June will shortly complete Bible College study. In this brief video, she shares about her life.
FEBRUARY 2026: OUR PROGRESS
Our annual budget is more than NZD800,00 (AUD680,000 or USD485,000). So where do your donations actually go?
In total, we have 255 young people living in residential care, with an extra 11 students living outside the houses studying at Bible College. And we have 25 non-residential young people being sponsored through their high school education. Additionally, although the number is fluid, about 56 of our young people living in our residential homes are studying at university.
We own 11 of the 18 residential home properties that we use.

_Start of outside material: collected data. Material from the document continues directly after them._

Relaxed structures: GeSi5

Films of GeSi5 were cut with (010) or (100) faces. Hydrogen caps every broken bond. Indices refer to the conventional cell of the ordered crystal (Imm2). On the cubic axes of the simpler crystal in which Si and Ge aren't told apart, (010) is of the type {110} and (100) is of the type {110}. The in-plane lattice was held at the bulk's, and all atoms relaxed.

The (100) surface of GeSi5 (Imm2), 7.7 Å film, hydrogen-capped, relaxed in PBEsol (GPAW):
36
Lattice="11.6179 0 0 0 5.4753 0 0 0 21.3316" pbc="T T F"
H 5.809 0.865 6.474
H 0 3.285 6.527
H 1.968 0.89 6.574
H 9.65 0.89 6.574
H 3.837 3.215 6.566
H 7.781 3.215 6.566
Si 3.84 4.099 7.79
Si 7.778 4.099 7.79
Si 0 4.156 7.761
Si 1.941 5.47 7.791
Ge 5.809 5.455 7.764
Si 9.677 5.47 7.791
Si 1.962 1.352 9.708
Si 5.809 1.407 9.687
Si 9.656 1.352 9.708
Ge 0 2.744 9.698
Si 3.868 2.735 9.701
Si 7.75 2.735 9.701
Ge 5.809 0.006 11.634
Si 0 4.145 11.645
Si 3.847 4.09 11.624
Si 7.771 4.09 11.624
Si 1.941 5.473 11.63
Si 9.677 5.473 11.63
Si 1.969 1.361 13.542
Si 9.649 1.361 13.542
Si 3.868 2.733 13.541
Si 7.75 2.733 13.541
Si 5.809 1.419 13.571
Ge 0 2.718 13.567
H 1.972 0.478 14.766
H 5.809 0.548 14.804
H 9.646 0.478 14.766
H 3.841 3.628 14.757
H 7.777 3.628 14.757
H 0 3.603 14.857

Our graduates have become doctors, surgeons, nurses, pastors, NGO workers, human rights lawyers, accountants, academics, school principals, IT and engineering professionals, etc. And pleasingly, our Thai and Cambodia projects are led by our graduates, while about half of the Nepali board is also composed of our graduates.

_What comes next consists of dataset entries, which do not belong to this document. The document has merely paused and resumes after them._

Relaxed structures: CrSi2

Hydrostatic pressure was applied to CrSi2. The atoms and the lattice relaxed at each pressure.

CrSi2 (P6222), relaxed in LAK (VASP):
{"group": "P6_222", "cell": {"a": 4.386, "c": 6.332}, "sites": [["Cr", "3c", 0, 0.5, "2/3"], ["Si", "6i", 0.1655, 0.3309, 0]]}

CrSi2 (P6222), at 5 GPa, relaxed in r2SCAN (VASP):
{"group": "P6_222", "cell": {"a": 4.333, "c": 6.275}, "sites": [["Cr", "3c", 0, 0.5, "2/3"], ["Si", "6i", 0.1662, 0.3323, 0]]}

CrSi2 (P6222), at 5 GPa, relaxed in PBEsol (VASP):
{"group": "P6_222", "cell": {"a": 4.333, "c": 6.273}, "sites": [["Cr", "3c", 0, 0.5, "2/3"], ["Si", "6i", 0.1665, 0.333, 0]]}

CrSi2 (P6222), at 5 GPa, relaxed in LAK (VASP):
{"group": "P6_222", "cell": {"a": 4.353, "c": 6.291}, "sites": [["Cr", "3c", 0, 0.5, "2/3"], ["Si", "6i", 0.1655, 0.331, 0]]}

CrSi2 (P6222), at 10 GPa, relaxed in r2SCAN (VASP):
{"group": "P6_222", "cell": {"a": 4.304, "c": 6.236}, "sites": [["Cr", "3c", 0, 0.5, "2/3"], ["Si", "6i", 0.1662, 0.3324, 0]]}

CrSi2 (P6222), at 10 GPa, relaxed in PBEsol (VASP):
{"group": "P6_222", "cell": {"a": 4.302, "c": 6.233}, "sites": [["Cr", "3c", 0, 0.5, "2/3"], ["Si", "6i", 0.1665, 0.333, 0]]}

CrSi2 (P6222), at 10 GPa, relaxed in LAK (VASP):
{"group": "P6_222", "cell": {"a": 4.322, "c": 6.252}, "sites": [["Cr", "3c", 0, 0.5, "2/3"], ["Si", "6i", 0.1656, 0.3312, 0]]}

CrSi2 (P6222), at 15 GPa, relaxed in r2SCAN (VASP):
{"group": "P6_222", "cell": {"a": 4.277, "c": 6.201}, "sites": [["Cr", "3c", 0, 0.5, "2/3"], ["Si", "6i", 0.1662, 0.3324, 0]]}

CrSi2 (P6222), at 15 GPa, relaxed in PBEsol (VASP):
{"group": "P6_222", "cell": {"a": 4.274, "c": 6.196}, "sites": [["Cr", "3c", 0, 0.5, "2/3"], ["Si", "6i", 0.1665, 0.3331, 0]]}

CrSi2 (P6222), at 15 GPa, relaxed in LAK (VASP):
{"group": "P6_222", "cell": {"a": 4.295, "c": 6.217}, "sites": [["Cr", "3c", 0, 0.5, "2/3"], ["Si", "6i", 0.1656, 0.3313, 0]]}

We operate a girls’ preventative sex-trafficking work based in Kolkata, India. Eighteen girls live in the home, while another two girls live outside and are studying at Bible College. In Myanmar, we have eight residential homes caring for 117 young people, with an additional nine studying at Bible College who live outside our homes. Whilst in Thailand and El Salvador, we have non-residential education projects operating. We care for seven young people and eight boys respectively. In Cambodia, we have a high school education project based in the rural provinces, where, once they have graduated high school, these 10 young people can then move into Phnom Penh and stay at one of our two university student-aged project houses, where currently 14 young people are staying.

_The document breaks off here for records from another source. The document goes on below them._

Relaxed structures: Rb3VCO8

In Rb3VCO8, every V atom was replaced by Nb or Ta. Each began in the structure of Rb3VCO8, and the atoms and the lattice relaxed within its symmetry.

Rb3VCO8 (Cm), relaxed in PBEsol (Quantum ESPRESSO):
{"group": "Cm", "cell": {"a": 9.128, "b": 9.556, "c": 5.818, "beta": 123.04}, "sites": [["C", "2a", 0.2629, 0, 0.7423], ["O", "2a", 0.098, 0, 0.5974], ["O", "2a", 0.1971, 0.5, 0.4176], ["O", "2a", 0.3506, 0, 0.0139], ["O", "2a", 0.3604, 0, 0.6443], ["O", "4b", 0.0711, 0.2996, 0.0217], ["O", "4b", 0.2053, 0.3656, 0.9984], ["Rb", "2a", 0.4943, 0.5, 0.9884], ["Rb", "4b", 0.4656, 0.2169, 0.4486], ["V", "2a", 0.0939, 0.5, 0.0834]]}

Rb3VCO8 (Cm), relaxed in r2SCAN (VASP):
{"group": "Cm", "cell": {"a": 9.116, "b": 9.632, "c": 5.848, "beta": 122.89}, "sites": [["C", "2a", 0.2624, 0, 0.743], ["O", "2a", 0.0978, 0, 0.5994], ["O", "2a", 0.1989, 0.5, 0.4152], ["O", "2a", 0.3501, 0, 0.013], ["O", "2a", 0.3602, 0, 0.6457], ["O", "4b", 0.0713, 0.3002, 0.0233], ["O", "4b", 0.205, 0.3665, 0.9957], ["Rb", "2a", 0.496, 0.5, 0.993], ["Rb", "4b", 0.4645, 0.2181, 0.4474], ["V", "2a", 0.0941, 0.5, 0.0827]]}

Rb3NbCO8 (Cm), relaxed in PBEsol (Quantum ESPRESSO):
{"group": "Cm", "cell": {"a": 9.231, "b": 9.744, "c": 5.94, "beta": 123.48}, "sites": [["C", "2a", 0.2539, 0, 0.7326], ["Nb", "2a", 0.0944, 0.5, 0.0841], ["O", "2a", 0.0911, 0, 0.5812], ["O", "2a", 0.1934, 0.5, 0.4384], ["O", "2a", 0.3372, 0, 0.0001], ["O", "2a", 0.3564, 0, 0.646], ["O", "4b", 0.0781, 0.2917, 0.0205], ["O", "4b", 0.2158, 0.3589, 0.0043], ["Rb", "2a", 0.4914, 0.5, 0.9779], ["Rb", "4b", 0.4678, 0.2159, 0.4574]]}

Rb3NbCO8 (Cm), relaxed in r2SCAN (VASP):
{"group": "Cm", "cell": {"a": 9.229, "b": 9.826, "c": 5.959, "beta": 123.37}, "sites": [["C", "2a", 0.253, 0, 0.7323], ["Nb", "2a", 0.095, 0.5, 0.0843], ["O", "2a", 0.0906, 0, 0.583], ["O", "2a", 0.1959, 0.5, 0.4366], ["O", "2a", 0.3369, 0, 0.9992], ["O", "2a", 0.355, 0, 0.6449], ["O", "4b", 0.0786, 0.2925, 0.0229], ["O", "4b", 0.2152, 0.3601, 0.0014], ["Rb", "2a", 0.4943, 0.5, 0.9844], ["Rb", "4b", 0.4665, 0.2171, 0.4557]]}

Rb3TaCO8 (Cm), relaxed in PBEsol (Quantum ESPRESSO):
{"group": "Cm", "cell": {"a": 9.234, "b": 9.737, "c": 5.969, "beta": 123.55}, "sites": [["C", "2a", 0.2545, 0, 0.7306], ["O", "2a", 0.0923, 0, 0.5786], ["O", "2a", 0.1923, 0.5, 0.4404], ["O", "2a", 0.3376, 0, 0.9975], ["O", "2a", 0.3591, 0, 0.648], ["O", "4b", 0.0762, 0.2914, 0.0213], ["O", "4b", 0.2162, 0.3586, 0.0074], ["Rb", "2a", 0.487, 0.5, 0.97], ["Rb", "4b", 0.4704, 0.2161, 0.4597], ["Ta", "2a", 0.093, 0.5, 0.0829]]}

Rb3TaCO8 (Cm), relaxed in r2SCAN (VASP):
{"group": "Cm", "cell": {"a": 9.224, "b": 9.824, "c": 5.985, "beta": 123.4}, "sites": [["C", "2a", 0.2537, 0, 0.7306], ["O", "2a", 0.0916, 0, 0.5808], ["O", "2a", 0.1951, 0.5, 0.4383], ["O", "2a", 0.3374, 0, 0.9969], ["O", "2a", 0.3576, 0, 0.6468], ["O", "4b", 0.0765, 0.2924, 0.0234], ["O", "4b", 0.2157, 0.3599, 0.0042], ["Rb", "2a", 0.4904, 0.5, 0.9771], ["Rb", "4b", 0.4687, 0.2173, 0.4579], ["Ta", "2a", 0.0936, 0.5, 0.0831]]}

In Kathmandu, we have four residential home projects caring for 62 students - 23 of whom are studying at university. Two of these homes are for Buddhist/Animist Sherpa children. Meanwhile, in the hills of India, we have two residential projects operating for 34 young people from Bhutan, so that they may concurrently attend university and be discipled into leadership. Once they graduate, they are happy to return to Bhutan.
In San Pedro Sula, Honduras, we have 10 boys residing in our project. These are teenage boys at risk of either gang violence or joining a gang.
We are careful with the funds that we receive, and we seek to operate as efficiently as possible.